If strict mode is enabled, an error will occur when entering values out of the range. Out of range values will be truncated if strict mode is not enabled. Truncation is determined by the range of the data type and not its display width. Floating-point and fixed-point columns are rounded to the number of decimals specified.

Numeric data types

Type name

Meaning

TINYINT

Very small integer

SMALLINT

Small integer

MEDIUMINT

Medium-sized integer

INT

Standard integer

BIGINT

Large integer

FLOAT

Single-precision floating-point number

DOUBLE

Double-precision floating-point number

DECIMAL

Fixed-point number

BIT

Bit field

Integers

Include:

  • TINYINT
  • SMALLINT
  • MEDIUMINT
  • INT
  • BIGINT

These vary in the values they represent as well as the storage space needed. Integers can be UNSIGNED (only positive) which shifts the range upwards and begins at 0. When defining the integer column you can optionally include a display size (from 1 to 255). This is the number of characters needed to display the integer and does not affect the storage in any way. If no size is given, a default (size of longest integer for that type) size is assigned.

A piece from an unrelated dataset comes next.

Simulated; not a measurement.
{"material": "amorphous Zr₂Al₂O₇", "defect": "B in place of Al", "method": "These results are calculated by density functional theory, in the hybrid HSE06 unless a key names another functional. The film is modelled by 6 periodic cells, with no surface, which were chosen from 8 for a low energy and a wide gap. First the learned potential PET-MAD-S 1.6 quenched them from the melt at about 60 K/ps, with springs to keep hot anions from pairing. r²SCAN then aged each by keeping whichever of over 100 local disturbances lowered it, and r²SCAN+rVV10 relaxed it to zero stress. Plain r²SCAN then relaxed its atoms once more. Each site is a random Al atom of a cell. The film only relaxes about the defect, and isn't melted or annealed with it, so an impurity that was there during growth may be bonded otherwise. Our plane-wave PAW DFT code relaxed each charge at fixed volume and spin, first in r²SCAN (500 eV) from distorted starts and from the neighbouring charges' structures, and then in HSE06 (450 eV) from the best of those, at Γ. Spin–orbit coupling and zero-point motion are left out. Charged cells have Kumagai and Oba's correction, and vertical levels that of Gake et al., both in our own code, with the film's dielectric constants from perturbation theory in r²SCAN, at Γ in one to three of its cells.", "known_error": "In our tests, mostly on vacancies, H and main-group guests in oxides and nitrides, a site's thermodynamic level in HSE06 moved by 0.05 eV in VASP at the same structures (root mean square), by 0.2 in a cell four times as large, and by 0.2 with 60% more starts, which moved a mean of six sites by 0.1. Most hardly moved, and a few by 1 eV or more. Those starts moved HSE06's vertical levels by 0.4 eV, and formation energies in both HSE06 and r²SCAN by 0.2, apart from two sites in Si₃N₄. Where we compared them, HSE06's gaps of such cells lay from about 1.5 eV under measured ones (SiO₂ and AlN) to about 1 over (Nb₂O₅), so whether a level near an edge is in a real film's gap isn't settled.", "check_against_measurements": "In HSE06, eleven vertical levels in amorphous oxides were 0.9 eV from measured absorption, photoemission and detrapping energies (root mean square), which misses our bar of 0.6, though an absorption also has the attraction that these leave out. The error in a change was 1.2 eV, against 2.1 for predicting none. HSE06's thermodynamic levels in two silicate glasses failed against redox potentials in melts: under 80% of pairs were in order, and changes were worse than predicting none. A melt compensates each charge and these cells don't, and the errors follow the defect's charge, by about 1 eV for each unit.", "definitions": "A level is the Fermi level at which two relaxed charges are equal in energy, whatever barrier lies between them. A vertical level keeps the atoms of its first charge, and has no attraction between electron and hole. Each method's edges are its own highest filled and lowest empty levels of the same cell with nothing added. They can be tail states, and they and the film's own traps can lie on the miscoordinated atoms that a fast quench leaves. U is the level at which a charge gains an electron less that at which it loses one. It is given only at sites where every carrier is on or beside the defect, and the spin on the B changes in both steps with no bond between anions made or broken, so its mean needn't be the difference of the mean levels. A carrier counts as spread if under about half of it lies in a sphere of 15 atoms' volume. So small a cell can't hold a shallow, hydrogen-like state. A state with no unpaired electron is spin-restricted. Each method has its own state of each charge, which is the lowest that it found, except that one with a spread carrier has to be 0.7 eV lower to count, and one with a carrier trapped elsewhere 0.5 eV. Charges that weren't tried can be lower, as the film itself can trap further carriers. A bond is any contact within 0.45 Å of the covalent radii's sum that no third atom bridges at over 80°. Formation energies have the Fermi level at the method's own valence edge, and exchange atoms with α-rhombohedral B and fcc Al. They leave out what the glass itself gained, where undoing the defect shows a gain. If the B held all the change, its formal valence would be the charge plus 3. An atom's spin or share is that in its Voronoi cell.", "charges_tried": ["+1", "0", "−1"], "site": "5 of 6", "place_angstrom": [2.2, 9.69, 9.17], "bonds_of_the_Al_that_was_there_in_r2scan": "O at 1.77, O at 1.77, O at 1.88, O at 1.92, O at 2.00 Å", "the_host_cells_atoms_by_number_of_bonds_in_r2scan": {"Al": {"4": 6, "5": 8, "6": 6}, "O": {"2": 1, "3": 45, "4": 22, "5": 2}, "Zr": {"5": 1, "6": 5, "7": 12, "8": 2}}, "structure_before_relaxing_made_from_the_r2scan_host": {"lattice_angstrom": [[10.869, -0.009, 0.049], [-0.009, 10.993, -0.006], [0.049, -0.006, 10.431]], "positions_angstrom": {"Al1": [4.54, 2.2, 2.85], "Al2": [7.23, 6.58, 1.4], "Al3": [8.77, 4.85, 7.53], "Al4": [7.01, 7.08, 8.87], "Al5": [2.07, 6.8, 0.19], "Al6": [7.71, 7.57, 6.02], "Al7": [2.4, 2.73, 5.15], "Al8": [10.61, 6.17, 1.85], "Al9": [3.78, 3.19, 8.09], "Al10": [0.81, 1.35, 6.95], "Al11": [6.32, 4.21, 2.94], "Al12": [1.89, 7.08, 7.37], "Al13": [0.9, 4.27, 7.18], "Al14": [6.48, 4.08, 9.86], "Al15": [10.73, 0.27, 9.33], "Al16": [2.63, 1.6, 0.32], "Al17": [9.0, 5.16, 4.29], "Al18": [6.86, 0.26, 3.56], "Al19": [4.09, 6.06, 8.89], "O20": [10.3, 10.08, 3.22], "O21": [1.22, 5.75, 6.29], "O22": [7.69, 0.36, 1.95], "O23": [5.91, 7.18, 5.48], "O24": [10.47, 1.78, 8.33], "O25": [1.42, 1.98, 3.73], "O26": [4.53, 3.98, 2.56], "O27": [4.63, 10.39, 7.67], "O28": [9.18, 8.86, 5.87], "O29": [0.25, 7.78, 7.9], "O30": [10.21, 2.39, 2.43], "O31": [8.55, 1.32, 4.14], "O32": [1.42, 8.1, 5.55], "O33": [4.32, 8.1, 2.23], "O34": [5.29, 10.44, 3.0], "O35": [7.63, 3.9, 8.44], "O36": [5.32, 7.36, 8.68], "O37": [1.88, 6.07, 2.02], "O38": [0.51, 9.73, 10.02], "O39": [10.82, 4.63, 1.04], "O40": [3.54, 6.63, 4.18], "O41": [6.42, 0.64, 5.35], "O42": [9.19, 2.91, 10.43], "O43": [3.74, 6.48, 6.97], "O44": [0.26, 7.19, 0.34], "O45": [8.87, 6.48, 2.0], "O46": [2.47, 8.55, 0.35], "O47": [7.41, 9.53, 4.18], "O48": [6.85, 8.86, 7.02], "O49": [2.08, 10.28, 2.38], "O50": [0.95, 1.31, 10.34], "O51": [6.52, 2.17, 9.91], "O52": [3.2, 10.86, 10.04], "O53": [3.78, 2.18, 9.52], "O54": [10.35, 4.6, 8.26], "O55": [3.42, 3.81, 6.41], "O56": [3.84, 1.22, 1.6], "O57": [3.95, 1.98, 4.45], "O58": [6.32, 2.14, 3.16], "O59": [8.75, 4.31, 5.85], "O60": [2.49, 1.23, 6.31], "O61": [0.74, 2.95, 6.05], "O62": [5.01, 1.94, 7.36], "O63": [8.09, 3.92, 3.42], "O64": [10.67, 5.2, 3.64], "O65": [2.02, 3.2, 0.94], "O66": [2.32, 4.39, 4.16], "O67": [6.96, 5.92, 10.2], "O68": [0.12, 7.64, 2.97], "O69": [9.61, 9.98, 8.11], "O70": [7.2, 0.06, 8.56], "O71": [9.12, 0.4, 10.19], "O72": [4.91, 4.48, 8.81], "O73": [3.83, 6.16, 0.27], "O74": [8.26, 1.65, 6.8], "O75": [1.89, 3.52, 8.45], "O76": [9.44, 9.06, 1.13], "O77": [2.25, 6.23, 8.94], "O78": [1.17, 10.76, 7.96], "O79": [8.04, 6.51, 7.5], "O80": [5.61, 10.26, 0.19], "O81": [6.89, 3.91, 1.23], "O82": [6.0, 4.2, 4.88], "O83": [10.73, 0.31, 5.83], "O84": [6.07, 6.02, 2.65], "O85": [2.76, 8.61, 7.89], "O86": [4.41, 9.47, 5.24], "O87": [7.09, 8.33, 1.95], "O88": [8.47, 6.82, 4.56], "O89": [7.97, 8.31, 9.63], "Zr90": [5.14, 0.71, 9.17], "Zr91": [10.55, 0.92, 3.88], "Zr92": [4.37, 0.57, 5.95], "Zr93": [3.9, 10.02, 1.46], "Zr94": [7.96, 10.5, 6.7], "Zr95": [8.28, 1.89, 8.83], "Zr96": [4.37, 5.26, 5.45], "Zr97": [0.68, 9.19, 1.63], "Zr98": [0.15, 9.37, 6.51], "Zr99": [9.99, 8.29, 9.5], "Zr100": [1.05, 3.66, 2.59], "Zr101": [7.61, 10.09, 0.36], "Zr102": [0.35, 3.29, 9.92], "Zr103": [8.88, 8.44, 3.13], "Zr104": [4.71, 8.46, 6.99], "Zr105": [7.42, 2.65, 5.23], "Zr106": [8.27, 2.4, 1.75], "Zr107": [3.98, 5.94, 2.19], "Zr108": [5.53, 8.5, 3.76], "Zr109": [1.43, 6.46, 4.34], "B110": [2.2, 9.69, 9.17]}}, "gap_in_hse06_ev": 4.98, "gap_in_r2scan_ev": 3.8, "levels": [{"charges": "+1/0", "above_valence_edge_in_hse06_ev": 0.86, "below_conduction_edge_in_hse06_ev": 4.11, "above_valence_edge_in_r2scan_ev": 0.15, "notes_on_hse06": ["Here a carrier lies mainly on the film's atoms beyond the defect's first neighbours at charge +1, in a trap that the film has anyway or that the defect made."]}, {"charges": "0/−1", "above_valence_edge_in_hse06_ev": 4.4, "below_conduction_edge_in_hse06_ev": 0.57, "above_valence_edge_in_r2scan_ev": 3.55, "notes_on_hse06": ["Here a carrier lies mainly on the film's atoms beyond the defect's first neighbours at charge −1, in a trap that the film has anyway or that the defect made."]}], "states_in_hse06": [{"charge": "+1", "unpaired_electrons": 1, "carriers": "some trapped elsewhere in the film", "lowest_of_the_charges_tried_at_fermi_levels": "below 0.86 eV", "formation_energy_in_r2scan_ev": 2.09, "correction_included_in_hse06_ev": 0.03, "bonds_of_the_added_B": "O at 1.39, O at 1.39, O at 1.43 Å", "atoms_with_most_spin": [{"atom": "O71", "spin": 0.75, "from_the_added_atom_angstrom": 4.6, "bonds": "Al at 1.94, Zr at 2.28, Zr at 2.28 Å"}, {"atom": "O69", "spin": 0.17, "from_the_added_atom_angstrom": 3.7, "bonds": "Al at 1.99, Zr at 2.19, Zr at 2.27, Zr at 2.43 Å"}], "other_minima": [{"uncorrected_energy_over_this_in_hse06_ev": 0.28, "unpaired_electrons": 1}, {"uncorrected_energy_over_this_in_hse06_ev": 0.41, "unpaired_electrons": 1}], "unpaired_electrons_tried_in_either_method": [1], "starts": {"HSE06": 4, "r²SCAN": 10}, "largest_force_ev_per_angstrom": 0.018, "relaxed_positions_of_atoms_that_moved_over_0.15_angstrom": {"Al1": [4.5, 2.1, 2.72], "Al2": [7.24, 6.44, 1.48], "O26": [4.49, 3.89, 2.43], "O37": [1.83, 5.91, 2.02], "O38": [0.42, 9.72, 10.15], "O42": [9.22, 2.61, 10.43], "O43": [3.71, 6.64, 7.0], "O45": [8.86, 6.38, 2.16], "O46": [2.4, 8.39, 0.83], "O49": [2.09, 10.44, 2.27], "O52": [3.1, 10.56, 9.73], "O53": [3.7, 2.04, 9.38], "O56": [3.89, 1.13, 1.4], "O70": [7.14, 0.19, 8.31], "O71": [9.05, 0.15, 10.0], "O76": [9.4, 8.98, 1.29], "O78": [1.36, 10.69, 8.0], "O85": [2.79, 8.82, 8.01], "Zr93": [3.8, 9.88, 1.36], "Zr94": [7.92, 10.59, 6.54], "Zr96": [4.47, 5.38, 5.52], "Zr101": [7.47, 9.81, 0.62], "B110": [2.45, 10.02, 8.62]}}, {"charge": "0", "unpaired_electrons": 0, "lowest_of_the_charges_tried_at_fermi_levels": "above 0.86 eV and below 4.40 eV", "formation_energy_in_r2scan_ev": 2.24, "bonds_of_the_added_B": "O at 1.39, O at 1.40, O at 1.42 Å", "unpaired_electrons_tried_in_either_method": [0], "starts": {"HSE06": 1, "r²SCAN": 10}, "largest_force_ev_per_angstrom": 0.029, "relaxed_positions_of_atoms_that_moved_over_0.15_angstrom": {"O43": [3.71, 6.65, 7.0], "O46": [2.4, 8.42, 0.83], "O49": [2.07, 10.47, 2.24], "O52": [3.09, 10.58, 9.72], "O53": [3.69, 2.06, 9.4], "O56": [3.89, 1.15, 1.41], "O77": [2.27, 6.39, 8.97], "O78": [1.33, 10.72, 8.0], "O85": [2.78, 8.85, 8.0], "Zr93": [3.82, 9.9, 1.37], "Zr96": [4.48, 5.38, 5.53], "B110": [2.43, 10.05, 8.62]}}, {"charge": "−1", "unpaired_electrons": 1, "carriers": "some trapped elsewhere in the film", "lowest_of_the_charges_tried_at_fermi_levels": "above 4.40 eV", "formation_energy_in_r2scan_ev": 5.79, "correction_included_in_hse06_ev": 0.18, "bonds_of_the_added_B": "O at 1.39, O at 1.39, O at 1.42 Å", "atoms_with_most_spin": [{"atom": "Zr96", "spin": 0.51, "from_the_added_atom_angstrom": 6.0, "bonds": "O at 2.04, O at 2.08, O at 2.15, O at 2.17, O at 2.25, O at 2.75 Å"}, {"atom": "Zr107", "spin": 0.18, "from_the_added_atom_angstrom": 6.3, "bonds": "O at 2.02, O at 2.04, O at 2.09, O at 2.14, O at 2.17, O at 2.47, O at 2.55 Å"}], "unpaired_electrons_tried_in_either_method": [1], "starts": {"HSE06": 2, "r²SCAN": 15}, "largest_force_ev_per_angstrom": 0.02, "relaxed_positions_of_atoms_that_moved_over_0.15_angstrom": {"Al1": [4.56, 2.0, 2.75], "Al5": [2.08, 6.78, 0.36], "Al12": [1.94, 7.21, 7.44], "Al19": [4.15, 6.06, 9.18], "O26": [4.55, 3.75, 2.4], "O37": [1.77, 5.94, 2.06], "O40": [3.42, 6.76, 4.2], "O43": [3.62, 6.8, 6.85], "O46": [2.37, 8.44, 0.85], "O49": [2.01, 10.52, 2.25], "O52": [3.07, 10.6, 9.73], "O53": [3.66, 2.07, 9.38], "O56": [3.89, 1.13, 1.38], "O60": [2.57, 1.37, 6.39], "O73": [3.81, 6.1, 0.5], "O77": [2.38, 6.42, 9.03], "O78": [1.32, 10.76, 8.01], "O83": [10.89, 0.35, 5.83], "O85": [2.75, 8.89, 8.01], "Zr93": [3.8, 9.91, 1.38], "Zr96": [4.54, 5.42, 5.46], "Zr107": [3.86, 5.67, 2.47], "B110": [2.41, 10.08, 8.63]}}]}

45.07], [1.64, 6.92, 45.04], [3.49, 9.63, 44.97], [1.7, 4.84, 44.87], [4.51, 4.84, 43.46], [0.68, 9.6, 43.37], [4.42, 6.93, 43.32], [0.72, 7.71, 43.3], [1.49, 5.04, 41.89], [3.43, 4.27, 41.81], [1.54, 6.94, 41.8], [3.34, 7.52, 41.71], [0.52, 7.52, 40.32], [4.35, 6.94, 40.23], [0.61, 4.27, 40.22], [4.31, 5.04, 40.14], [3.54, 7.71, 38.74], [1.6, 6.94, 38.66], [3.49, 9.61, 38.65], [1.69, 4.84, 38.56], [4.51, 4.84, 37.17], [0.68, 9.61, 37.08], [4.42, 6.93, 37.08], [0.72, 7.71, 36.99], [1.49, 5.04, 35.59], [3.43, 4.27, 35.51], [1.54, 6.94, 35.5], [3.34, 7.52, 35.41], [0.52, 7.52, 34.02], [4.36, 6.95, 33.94], [0.6, 4.27, 33.94], [4.31, 5.05, 33.86], [3.54, 7.73, 32.45], [1.62, 6.96, 32.38], [3.5, 9.63, 32.37], [1.69, 4.86, 32.28], [4.5, 4.85, 30.93], [0.71, 9.6, 30.82], [4.42, 6.95, 30.79], [0.7, 7.69, 30.75], [1.35, 4.93, 29.26], [3.42, 4.41, 29.25], [1.43, 6.93, 29.18], [3.28, 7.29, 29.1], [0.57, 12.92, 46.62], [4.67, 12.19, 46.2], [0.47, 9.45, 46.34], [4.39, 10.43, 46.37], [3.5, 13.08, 45.07], [1.64, 12.27, 45.04], [3.49, 14.97, 44.97], [1.7, 10.19, 44.87], [4.51, 10.18, 43.46], [0.68, 14.95, 43.37], [4.42, 12.28, 43.32], [0.72, 13.05, 43.3], [1.49, 10.39, 41.89], [3.43, 9.62, 41.81], [1.54, 12.29, 41.8], [3.34, 12.87, 41.71], [0.52, 12.87, 40.32], [4.35, 12.29, 40.23], [0.61, 9.62, 40.22], [4.31, 10.39, 40.14], [3.54, 13.06, 38.74], [1.6, 12.28, 38.66], [3.49, 14.96, 38.65], [1.69, 10.19, 38.56], [4.51, 10.19, 37.17], [0.68, 14.96, 37.08], [4.42, 12.28, 37.08], [0.72, 13.06, 36.99], [1.49, 10.39, 35.59], [3.43, 9.62, 35.51], [1.54, 12.29, 35.5], [3.34, 12.87, 35.41], [0.52, 12.87, 34.02], [4.36, 12.28, 33.93], [0.61, 9.61, 33.95], [4.32, 10.4, 33.86], [3.55, 13.06, 32.41], [1.59, 12.27, 32.33], [3.49, 14.94, 32.37], [1.69, 10.18, 32.34], [4.54, 10.19, 30.89], [0.66, 14.97, 30.77], [4.45, 12.27, 30.69], [0.73, 13.09, 30.64], [1.68, 10.38, 29.5], [3.42, 9.51, 29.25], [1.54, 12.2, 29.15], [3.3, 13.07, 29.04]], "largest_force_eV_per_A": 0.029}, "run_times": ["structure search with the learned potential PET-MAD and D3 (232 atoms): 746 s on 16 vCPUs (AMD EPYC).", "r²SCAN+rVV10 potentials and edges of a bulk crystal in our DFT code, 2 runs (4 to 16 atoms): 5 to 10 s each on 16 vCPUs (AMD EPYC).", "HSE06 band edges of a bulk crystal in our DFT code, 2 runs (4 to 16 atoms): 8 to 16 s each on 16 vCPUs (AMD EPYC).", "r²SCAN+rVV10 relaxation of a slab in our DFT code, 5 runs (88 to 232 atoms): 117 to 1,459 s each on 16 vCPUs (AMD EPYC).", "r²SCAN+rVV10 single point of a slab in our DFT code, 5 runs (88 to 232 atoms): 66 to 338 s each on 16 vCPUs (AMD EPYC, Intel Xeon)."]}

Floating-point and fixed-point

Floating-point types include:

  • Float
  • Double – also know as DOUBLE PRECISION

Fixed-point includes:

  • Decimal – also known as NUMERIC and FIXED

There is a positive maximum and minimum range as well as a negative maximum and minimum range for floating-point types. Both floating-point and fixed-point types can be defined as UNSIGNED (only positive). The range is not shifted upward, only positive values are now allowed. They both also allow you to indicate the number of significant digits (M – a value from 1 to 255) and decimal places (D - a value from 0 to 30) to display. These are optional:

  • FLOAT and DOUBLE – Your hardware then determines the precision of the display
  • DECIMAL – If D omitted it defaults to 0, if M omitted it defaults to 10

The DECIMAL values are stored as strings and have a fixed number of decimals which means that they are not rounded off (good for currency values). This applies only to storage and retrieval as calculations can use floating-point operations.

BIT data type

Bit data types hold bit-field values. You can include an optional column width when defining a BIT column.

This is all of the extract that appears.